_EXERCISE DIRECTIONS_: Give back an exact copy of the lines below, from the first through the line with "the gas-phase ion-pair"; please stop there.

_INPUT RECORDS_:
compound, case, functional, remark, result
the gas-phase ion-pair formation e⁻ + WO2H2 → WO2H⁺ + H⁻ + e⁻, -, r2SCAN-D4//ωB97X-D3(BJ), not checked against measurements, thermochemical threshold energy at 0 K 11.74 eV
H interstitial in amorphous In-Zn-O (In:Zn = 1:5), average over sites, HSE06 + transition-state theory with r2SCAN prefactors, a learned potential made the glass; not checked against measurements; in r2SCAN it would probably ionise first at some sites; a larger cell would probably lower r2SCAN's barrier at some sites, "log10 of the lowest-barrier hop's rate per second (charge -1, H moves among the metals, at 100 °C) 0.2; log10 of the lowest-barrier hop's rate per second (charge -1, H moves among the metals, at 250 °C) 4.0; log10 of the lowest-barrier hop's rate per second (charge -1, H moves among the metals, at 400 °C) 6.0"
"dissociative electron ionisation of an isolated YCl2(NCO) molecule into YCl(NCO)⁺, atomic chlorine and 2 outgoing electrons", -, CCSD(T)//ωB97X-D3(BJ), not checked against measurements, thermochemical threshold energy at 0 K 11.82 eV
TaO(OH)3(H2O)2 + C4H4O4 = Ta(C4H2O4)(OH)3(H2O) + 2 H2O (aqueous), "ligand, in any protonation state: maleate", LC-ωPBE-D3(BJ)/SMD//B3LYP-D4 with no outer waters, "not checked against measurements, and ωB97M-V/SMD's mean absolute error on binding constants is 8.1 log units", log10 of the equilibrium constant at 25 °C 7.9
Computed values

Compound	System	Theory	Remark	Result
unsupported 8-cation-layer ZrO2 (-101) slab cleaved from the monoclinic P21/c phase	3 × (O → NH) per face per cell, cell area 35 Å²	one-shot HSE06 on r²SCAN+rVV10 orbitals and geometries	not checked against measurements; sensitive to the arrangement of H; the k-mesh can miss a band edge	ionisation potential averaged over the two faces 5.45 eV; EA (average of both surfaces) 0.71 eV; calculated E_gap (counting any surface states) 4.74 eV
free-standing HfO2 slab (parent phase: tetragonal P42/nmc, orientation: (101), cation layers: 6)	top and bottom surfaces each with 2 H2O added per 45 Å², Miller indices of the 3.6 × 3.6 × 5.2 Å cell	r²SCAN+rVV10	not checked against measurements; sensitive to the arrangement of H; the k-mesh can miss a band edge	surface ionization potential on the side where the vacuum level lies higher 6.93 eV; depth of the valence band maximum below the lower of the two surface vacuum levels 6.85 eV; electron affinity Eea of the termination with the higher vacuum energy 2.21 eV; EEA on the low-vacuum-level side of the slab 2.13 eV; calculated E_gap (counting any surface states) 4.72 eV
free-standing Hf0.5Zr0.5O2 slab (parent phase: tetragonal P42/nmc, orientation: (100), cation layers: 10)	indexing cell: 3.6 × 3.6 × 5.2 Å, cation order: alternating Hf/Zr planes, adsorbates: none	r²SCAN+rVV10	not checked against measurements; it may have no barrier to the lower form; only metastable; the k-mesh can miss a band edge	ionisation potential averaged over the two faces 6.16 eV; EA (average of both surfaces) 2.47 eV; calculated E_gap (counting any surface states) 3.69 eV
Calculated properties

According to SevenNet-0 (machine-learned potential), Cl substituting for O (3-fold site) in SrSnO3 in Imma (1 in 24) has a substitution energy of 2.56 eV. According to rVV10, SnGeSSe in Pm (remark: doubtful) has an electron effective mass of 0.42 m₀. At the rev-vdW-DF2 level, a neutral tellurium vacancy (VTe) in NbWS3Te in P3m1 (under +0.8% of biaxial strain in the (0001) plane (on the ordered crystal's own axes), 24-atom cell, from the pure elements) shows a formation enthalpy of 2.08 eV. According to HSE06@PBE, a (11-20) slab of ordered In0.5Al0.5Sb in P3m1 (4.5 Å film) has a calculated Eg^dir of 1.987 eV. At the HSE06@PBE level, a (010) slab of K2NaAlAs2 in Ibam (22.7 Å film) shows a calculated Eg^dir of 1.576 eV. According to GGA-PBEsol, Li2Si in R-3m has a density of electronic states g(E) within roughly 0.4 eV on either side of the Fermi level of 0.194 states/eV per atom. According to GGA-PBEsol, a neutral tellurium-on-selenium antisite defect (TeSe) (site 1 of 2) in ordered ZnSe0.4Te0.6 in Cm (30-atom cell) has an average outward displacement of the defect's nearest neighbors of 0.127 angstrom and a maximum displacement of a host atom from its unrelaxed position of 0.132 angstrom. At the HSE06@PBE level, h-MgO in P63/mmc shows a calculated Eg^dir of 4.995 eV. As measured, MgO (rock-salt, Fm-3m) has a band gap of 7.8 eV (approximate). At the PET-OMat-S (machine-learned potential) level, a (100) slab of orthorhombic perovskite BaZrS3 (10.8 Å film) shows a surface energy of 0.47 J/m². According to GGA-PBE, rutile-type ZrO2 in P42/mnm has a calculated largest gap near EF of 3.714 eV and a calculated gap between the highest occupied and lowest unoccupied levels of 3.714 eV. As measured, ZrO2 (phase not stated) has a band gap of 5.8 eV (gate oxide). According to r²SCAN+rVV10, a free-standing 2D crystal of GeSb2Te4 in R3m (2 layers) (remark: doubtful) has an ionisation energy of 5.22 eV. According to GGA-PBEsol, HfN in P63/mmc (under -3% of biaxial strain in the (0001) plane) has a density of electronic states g(E) within roughly 0.4 eV on either side of the Fermi level of 0.255 states/eV per atom. At the MACE-MPA-0 (machine-learned potential) level, a (001) slab of FeSi-type RuSi (9.5 Å film) shows a surface energy of 2.05 J/m². According to EAM (force field), TaAg4W3 in Im-3m has a G_Hill of 79.19 GPa, an E_VRH of 215.0 GPa, a single-crystal elastic constant C11 of 306.1 GPa, a single-crystal elastic constant C12 of 225.0 GPa, a single-crystal elastic constant C44 of 123.7 GPa and a largest normal-mode wavenumber at the simulation cell's Brillouin-zone center of 222.5 1/cm. At the GGA-PBEsol level, a neutral carbon vacancy (VC) (site 3 of 4) in TaNb2C3 in P2/m (24-atom cell, from the pure elements) shows a formation enthalpy of 0.50 eV. At the GGA-PBE level, LaYAl2O6 in R32 shows a mean electronic dielectric constant ε∞ of 4.455, an isotropically averaged refractive index n(λ → ∞) of 2.111 and a ne − no of -0.038.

DFT results

With DFT (r2SCAN), we obtain for RbAgO in I4/mmm, no. 139 a net spin moment of 0.00 μ_B/atom.
Calculations on Cs3Te2Cl2 in I4/mmm with r2SCAN+rVV10 yield a net spin moment of 0.00 μ_B/atom.
With DFT (r2SCAN), we obtain for RbNa(IO$_{3}$)$_{2}$ in R3, no. 146 a net spin moment of 0.00 μ_B/atom.
With r2SCAN+rVV10, we obtain for Hg$_{2}$I$_{2}$ClF in Cm, no. 8 a net spin moment of 0.00 μ_B/atom.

Calculated properties

1. InHg₂AgS₄(010) (#8), 6.2 Å film: HSE06 calculated minimum direct band gap 2.326 eV
2. SrTa2O6, (010) film, about 8 Å thick (on the ordered crystal's own axes), with Sb for the outermost Ta: optPBE-vdW calculated minimum direct band gap 2.509 eV
3. KGeF₃(010) (#11), 11.2 Å film: PBEsol calculated minimum direct band gap 4.168 eV
4. K₄OBr₂(100) (#139), 5.1 Å film: HSEsol+SOC calculated minimum direct band gap 2.321 eV
5. LaBS3 (P21/m): LAK calculated minimum direct band gap 1.931 eV; vs lab value: LaBS3 (Pna21): band gap = 3.18 eV
6. RhMgRbCl₆(112̄0) (#149), 6.2 Å film: PBEsol calculated minimum direct band gap 0.978 eV
7. Mo₄WS₄Se₆ (#8): HSE12 calculated minimum direct band gap 2.179 eV, reciprocal of the direction-averaged inverse hole effective mass 0.747 m_e
8. In₂F₃(010) (#12), 6.5 Å film: HSE06 calculated minimum direct band gap 2.185 eV
9. ReSeTe (#2): HSE06+D3 calculated minimum direct band gap 1.485 eV
10. Sn₂CaTe₃ (#164): HSE06 calculated minimum direct band gap 0.949 eV
11. ordered In₀.₅Al₀.₅Se (#2): HSE06 calculated minimum direct band gap 1.374 eV
12. VTlCs₂Se₄(100) (#121), 12.7 Å film: PBEsol calculated minimum direct band gap 1.403 eV
13. In4PAs3 (Pmn21): r2SCAN+SOC calculated minimum direct band gap 0.181 eV
14. RaAs2O6 (P-31m): HISS+SOC calculated minimum direct band gap 6.371 eV
15. ordered Cs₀.₂Rb₀.₈I(001) (#71), 13.0 Å film: HSE06 calculated minimum direct band gap 4.314 eV
16. Cu₂MgSiSe₃Te(010) (#8), 4.1 Å film: r2SCAN+SOC calculated minimum direct band gap 1.979 eV
17. ThNCl(100) (#129), 12.1 Å film: PBEsol calculated minimum direct band gap 2.873 eV
18. SrZnOTe (Cmc21), (100) surface, 8.5 Å film: HSE06 calculated minimum direct band gap 3.138 eV
19. HfSnS4 (Pmc21), sheet, 3 layers: HSE06+D3 calculated minimum direct band gap 1.940 eV
20. Cd₂RbCsP₂(112̄0) (#164), 6.6 Å film: mBEEF calculated minimum direct band gap 1.034 eV
21. Hg2ZnO3 (Cmc21), (100) surface, 15.8 Å film: r2SCAN+D3(BJ) calculated minimum direct band gap 0.226 eV
22. SrSiO3 (Pna21), (010) surface, 22.5 Å film: HSE06 calculated minimum direct band gap 5.359 eV
23. PbS₂ (#58): PBEsol calculated minimum direct band gap 0.801 eV
24. InKH(112̄0) (#166), 5.1 Å film: HSE06 calculated minimum direct band gap 0.712 eV
25. ZrCuTlSe₃(110) (#63), 3.7 Å film: r²SCAN calculated minimum direct band gap 0.371 eV
26. AgPS (#62): r2SCAN+rVV10 calculated minimum direct band gap 0.418 eV
27. Tl2S2Te (Cmc21): r²SCAN calculated minimum direct band gap 0.753 eV
28. La2NiZnO6 (R-3), (11-20) surface, 5.5 Å film: LDA calculated minimum direct band gap 0.241 eV
29. YF₃ (#165): HSE06 calculated minimum direct band gap 9.979 eV
30. CdCa₂I₆ (#12), isolated sheet, 1 layer: HSE06+D3 calculated minimum direct band gap 3.911 eV
31. SnK₂Br₄(001) (#12), 15.7 Å film: HSE06 calculated minimum direct band gap 3.364 eV
32. KScSe2 (P-3m1), (11-20) surface, 13.7 Å film: PBEsol calculated minimum direct band gap 1.375 eV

Simulation summary

Q: What does r2SCAN+SOC + Boltzmann transport with a constant mean free path give for SrIn3 in P63/mmc (r2SCAN structure) (remark: the same calculation in r2SCAN missed its lab check)?
A: The ordinary RH (B ∥ a, B → 0, 295 K) is 1.62 ×10⁻¹⁰ m³/C, the normal Hall coefficient at 295 K in a weak magnetic field parallel to c (negative for n-type conduction) is 7.66 ×10⁻¹⁰ m³/C and the orientation-averaged normal Hall coefficient at 295 K (low field, negative for n-type conduction) is 3.63 ×10⁻¹⁰ m³/C.

Q: What does RPBE+D4 give for interstitial N at the coincidence interface of Pnma NiSi(010) with two sheets of graphene (one solute atom per 1.13 nm², matched at 4:21 surface cells, rotated by 12.6°, graphene strained by 2.4% and 1%) (remark: not checked against measurements; an idealized interface, with no sites tried inside the graphene)?
A: The ΔE_seg for the preferred segregation site, vs an interstitial site in bulk NiSi (<0 = bound) is -3.14 eV.

Q: What does rev-vdW-DF2 with HSE06 band edges give for C on N's site in BN in F-43m (with the pure elements as reservoirs) (remark: not checked against measurements)?
A: The formation energy for EF in the middle of the band gap is 3.10 eV and the energetically most favorable charge state, Fermi level halfway between VBM and CBM is -1 e.

Q: What does r2SCAN-D4//PBE0-D3(BJ) give for the gas-phase reaction WF5(SH) → WF5 + SH (remark: not checked against measurements)?
A: The bond dissociation enthalpy (BDE) at 298 K is 264.5 kJ/mol.

Task: estimate the LAK on r2SCAN geometries result for an O atom (bonded to 3 In and 1 Ga at 2.00 to 2.26 Å) in amorphous mixed oxide of indium, gallium and zinc in the atomic proportions 3:2:1 (melt-quench model no. 1, without defects) (remark: such values missed their lab check; a learned potential made the glass).
Answer: ¹⁷O C_Q -2.71 MHz

Task: estimate the rev-vdW-DF2 result for CH3N(CH2)NH2 adsorbed on the Cu (111) facet.
Answer: shortest C–Cu bond length between adsorbate and surface 2.01 angstrom, shortest N–Cu bond length between adsorbate and surface 2.10 angstrom, largest C-N bond length inside the adsorbate 1.48 angstrom and d_N–N of the adsorbed species 1.45 angstrom

Q: What does rev-vdW-DF2//r2SCAN+rVV10 give for the reaction F(g) → F(surface) on Al(110) slab, initially bare, with F surface coverage of 1.1 atoms per square nanometre (periodic surface cell, 0.90 nm² in area) (remark: r2SCAN+rVV10 missed its lab check)?
A: The mean reaction energy between zero coverage and this coverage is -5.52 eV.

Task: estimate the HSE06 on r2SCAN geometries result for an O atom (bonded to 1 In and 2 Ga at 1.81 to 2.22 Å) in a-InGaO (In:Ga = 1:1) (melt-quench model no. 4, without defects) (remark: such values missed their lab check; a learned potential made the glass).
Answer: ¹⁷O C_Q 6.17 MHz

_REPLY TO THE EXERCISE_:
compound, case, functional, remark, result
the gas-phase ion-pair formation e⁻ + WO2H2 → WO2H⁺ + H⁻ + e⁻, -, r2SCAN-D4//ωB97X-D3(BJ), not checked against measurements, thermochemical threshold energy at 0 K 11.74 eV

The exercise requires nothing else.